Some readers may object to the relentless nature of Hugo's bile, but they can in no way say that it is ever less than gripping reading. Christensen offers just enough modulation in the voice to keep this from becoming a one-note novel. For while Hugo has his hatreds, phobias and obsessions, he also has a heart that is perfectly portrayed, if not a little on the withered side. Contemplating the withered state of their own hard hearts, readers are likely to wish that they could attain Hugo's level of disinterest and dissatisfaction, and know that they could never achieve his eloquence.

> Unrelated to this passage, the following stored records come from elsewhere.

Relaxed surfaces of DyGaO3 (R3m)

Miller indices refer to the conventional cell with roughly a = 3.5 Å, c = 17.5 Å. A slab's termination, or an adsorbate's site, needn't be the most stable one. Unless it was free, the lattice is the bulk crystal's, which may come from another functional.

A (01-15) slab (6 Dy, 6 Ga and 18 O atoms), relaxed in r2SCAN with the first 12 atoms held:
30
Lattice="3.4972 0 0 1.7486 7.7327 0 0 0 28.7058" pbc="T T F"
O 3.497 3.259 11.858
O 3.497 0.63 12.259
Ga 3.497 7.564 12.903
Dy 3.497 2.621 13.974
O 1.749 4.168 13.975
O 1.749 1.282 14.153
O 3.497 6.386 14.553
Ga 1.749 5.587 15.197
Dy 1.749 0.644 16.269
O 3.497 2.191 16.269
O 1.749 7.037 16.447
O 1.749 4.409 16.847
O 3.497 3.419 7.931
Ga 1.749 3.5 8.543
O 1.749 5.177 9.447
O 3.497 0.24 9.461
Dy 3.497 6.661 9.463
O 1.749 2.4 10.113
Ga 3.497 1.71 10.628
O 3.497 6.164 11.61
Dy 1.749 4.559 11.662
Ga 3.497 3.71 17.41
O 1.749 0.295 18.687
O 3.497 5.125 18.705
Dy 1.749 6.438 18.773
O 3.497 2.578 18.985
Ga 1.749 1.874 19.578
Dy 3.497 4.291 20.793
O 1.749 5.637 20.801
O 1.749 2.795 21.102

A (11-20) slab (6 Dy, 6 Ga and 18 O atoms), relaxed in r2SCAN:
30
Lattice="6.0573 0 0 2.0191 5.858 0 0 0 24.0829" pbc="T T F"
O 6.165 1.806 7.514
O 2.359 4.104 7.662
Dy 4.059 2.632 7.766
Ga 6.001 0.002 7.985
O 4.141 0.228 8.035
Dy 0.994 2.858 9.269
O 4.987 3.902 9.327
O 2.971 1.968 9.452
Ga 5.015 5.83 9.496
O 1.046 0.219 9.585
O 5.985 1.977 11.116
O 1.924 4.032 11.135
Ga 6.001 0.055 11.202
O 3.952 0.189 11.193
Dy 3.964 2.874 11.207
Ga 2.972 0.055 12.881
O 0.924 0.189 12.89
Dy 6.992 2.874 12.876
O 4.952 4.032 12.948
O 2.957 1.977 12.967
O 4.075 0.219 14.498
O 6 1.968 14.631
Ga 8.044 5.83 14.587
Dy 4.023 2.858 14.814
O 1.958 3.902 14.756
O 1.113 0.228 16.048
Ga 2.972 0.002 16.098
Dy 1.03 2.632 16.317
O 5.387 4.104 16.421
O 3.136 1.806 16.569

A (01-12) slab (5 Dy, 5 Ga and 15 O atoms), relaxed in r2SCAN with the first 8 atoms held:
25
Lattice="3.4972 0 0 0 6.1962 0 0 0 28.3115" pbc="T T F"
O 0 6.04 12.051
O 0 3.747 13.397
O 1.749 1.473 13.681
Dy 0 0.036 14.253
Ga 1.749 3.243 14.291
O 1.749 5.054 14.915
O 1.749 2.76 16.26
O 0 0.486 16.544
O 0 5.775 7.837
O 1.749 3.381 8.018
Dy 0 2.02 8.403
Ga 1.749 5.208 8.411
O 1.749 0.871 9.153
O 1.749 4.773 10.553
O 0 2.462 10.745
Dy 1.749 1 11.268
Ga 0 4.258 11.275
Dy 1.749 5.23 17.029
Ga 0 2.282 17.057
O 0 4.108 17.892
O 0 1.731 18.981
Ga 1.749 1.276 19.782
O 1.749 5.639 19.898
Dy 0 4.042 20.054
O 1.749 2.852 20.756

A (01-18) slab (6 Dy, 6 Ga and 18 O atoms), relaxed in r2SCAN with the first 10 atoms held:
30
Lattice="3.4972 0 0 0 9.9771 0 0 0 24.9366" pbc="T T F"
O 0 8.627 11.226
O 0 1.3 11.441
Dy 1.749 2.644 11.576
Ga 1.749 7.701 11.67
O 0 4.15 11.932
O 1.749 6.175 13.005
O 1.749 8.825 13.22
Dy 0 0.193 13.354
Ga 0 5.249 13.448
O 1.749 1.698 13.71
O 0 2.413 7.718
O 0 6.221 7.849
Dy 1.749 7.569 8.097
Ga 1.749 2.311 8.29
O 0 8.932 8.409
O 1.749 0.904 9.579
O 1.749 3.713 9.601
Dy 0 5.106 9.654
Ga 0 0.087 9.855
O 1.749 6.599 10.145
O 0 3.769 14.697
Ga 1.749 2.955 15.045
O 0 6.308 15.009
Dy 1.749 7.581 15.193
O 0 9.192 15.586
O 1.749 3.456 16.766
Dy 0 5.048 16.83
O 1.749 6.356 17.109
Ga 0 9.831 17.275
O 1.749 0.029 17.835

A (01-12) slab (15 Dy, 15 Ga and 45 O atoms), relaxed in r2SCAN with the first 33 atoms held:
75
Lattice="6.1962 0 0 0 10.4915 0 0 0 29.6566" pbc="T T F"
O 6.04 0 12.051
O 6.04 3.497 12.051
O 6.04 6.994 12.051
O 3.747 0 13.397
O 3.747 3.497 13.397
O 3.747 6.994 13.397
O 1.473 1.749 13.681
O 1.473 5.246 13.681
O 1.473 8.743 13.681
Dy 0.036 0 14.253
Ga 3.243 1.749 14.291
Dy 0.036 3.497 14.253
Ga 3.243 5.246 14.291
Dy 0.036 6.994 14.253
Ga 3.243 8.743 14.291
O 5.054 1.749 14.915
O 5.054 5.246 14.915
O 5.054 8.743 14.915
O 2.76 1.749 16.26
O 2.76 5.246 16.26
O 2.76 8.743 16.26
O 0.486 0 16.544
O 0.486 3.497 16.544
O 0.486 6.994 16.544
Dy 5.245 1.749 17.116
Dy 5.245 5.246 17.116
Dy 5.245 8.743 17.116
Ga 2.257 0 17.154
Ga 2.257 3.497 17.154
Ga 2.257 6.994 17.154
O 4.067 0 17.778
O 4.067 3.497 17.778
O 4.067 6.994 17.778
O 5.729 7.115 8.007
O 5.73 10.371 8.008
O 3.453 1.724 8.098
O 3.453 5.27 8.097
O 3.255 8.743 8.066
Dy 1.907 7.027 8.512
Dy 1.907 10.459 8.512
Dy 2.294 3.497 8.639
Ga 5.065 8.743 8.643
Ga 5.11 1.409 8.788
Ga 5.11 5.586 8.788
O 0.693 1.992 9.025
O 0.693 5.003 9.025
O 0.865 8.743 9.321
O 4.612 8.743 10.641
O 2.417 0.09 10.728
O 4.723 1.706 10.67
O 4.723 5.288 10.669
O 2.417 6.904 10.728
O 2.481 3.497 10.806
Dy 0.961 1.748 11.362
Dy 0.961 5.247 11.362
Dy 1.049 8.743 11.428
Ga 4.223 3.497 11.515
Ga 4.178 7.019 11.492
Ga 4.178 10.467 11.492
O 1.619 6.988 18.896
O 1.78 0.148 18.96
O 1.775 3.367 18.963
O 5.578 5.06 19.501
O 5.581 8.924 19.504
O 5.553 1.75 19.681
Ga 1.216 1.754 19.766
Dy 3.875 3.499 19.988
Dy 3.873 10.489 19.987
Ga 1.073 5.618 20.135
Dy 4.297 6.991 20.135
Ga 1.071 8.353 20.139
O 2.832 5.314 20.672
O 2.83 8.672 20.667
O 2.764 1.752 20.841
O 0.206 6.986 21.139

Along the way, Christensen supplies enough vomitous recipes to keep the reader gagging with laughter along with a couple that actually sound rather nice. But food is not the point of this book, despite the title. 'The Epicure's Lament' is not about the taste of food, but rather the taste of life. Christensen's Hugo Whittier might not like humanity in general, the people he knows in specific, or anything about anyone. But Christensen has blessed Hugo with a voice that is graceful and eloquent as well as noxious and bilious. Hugo Whittier may not speak for all of us, but he can certainly speak to all us, all the cranks, curmudgeons, coots and complainers. There's a lot amiss with this world. One of the few things that's right is the voice of Hugo Whittier, telling us what's wrong with everything else.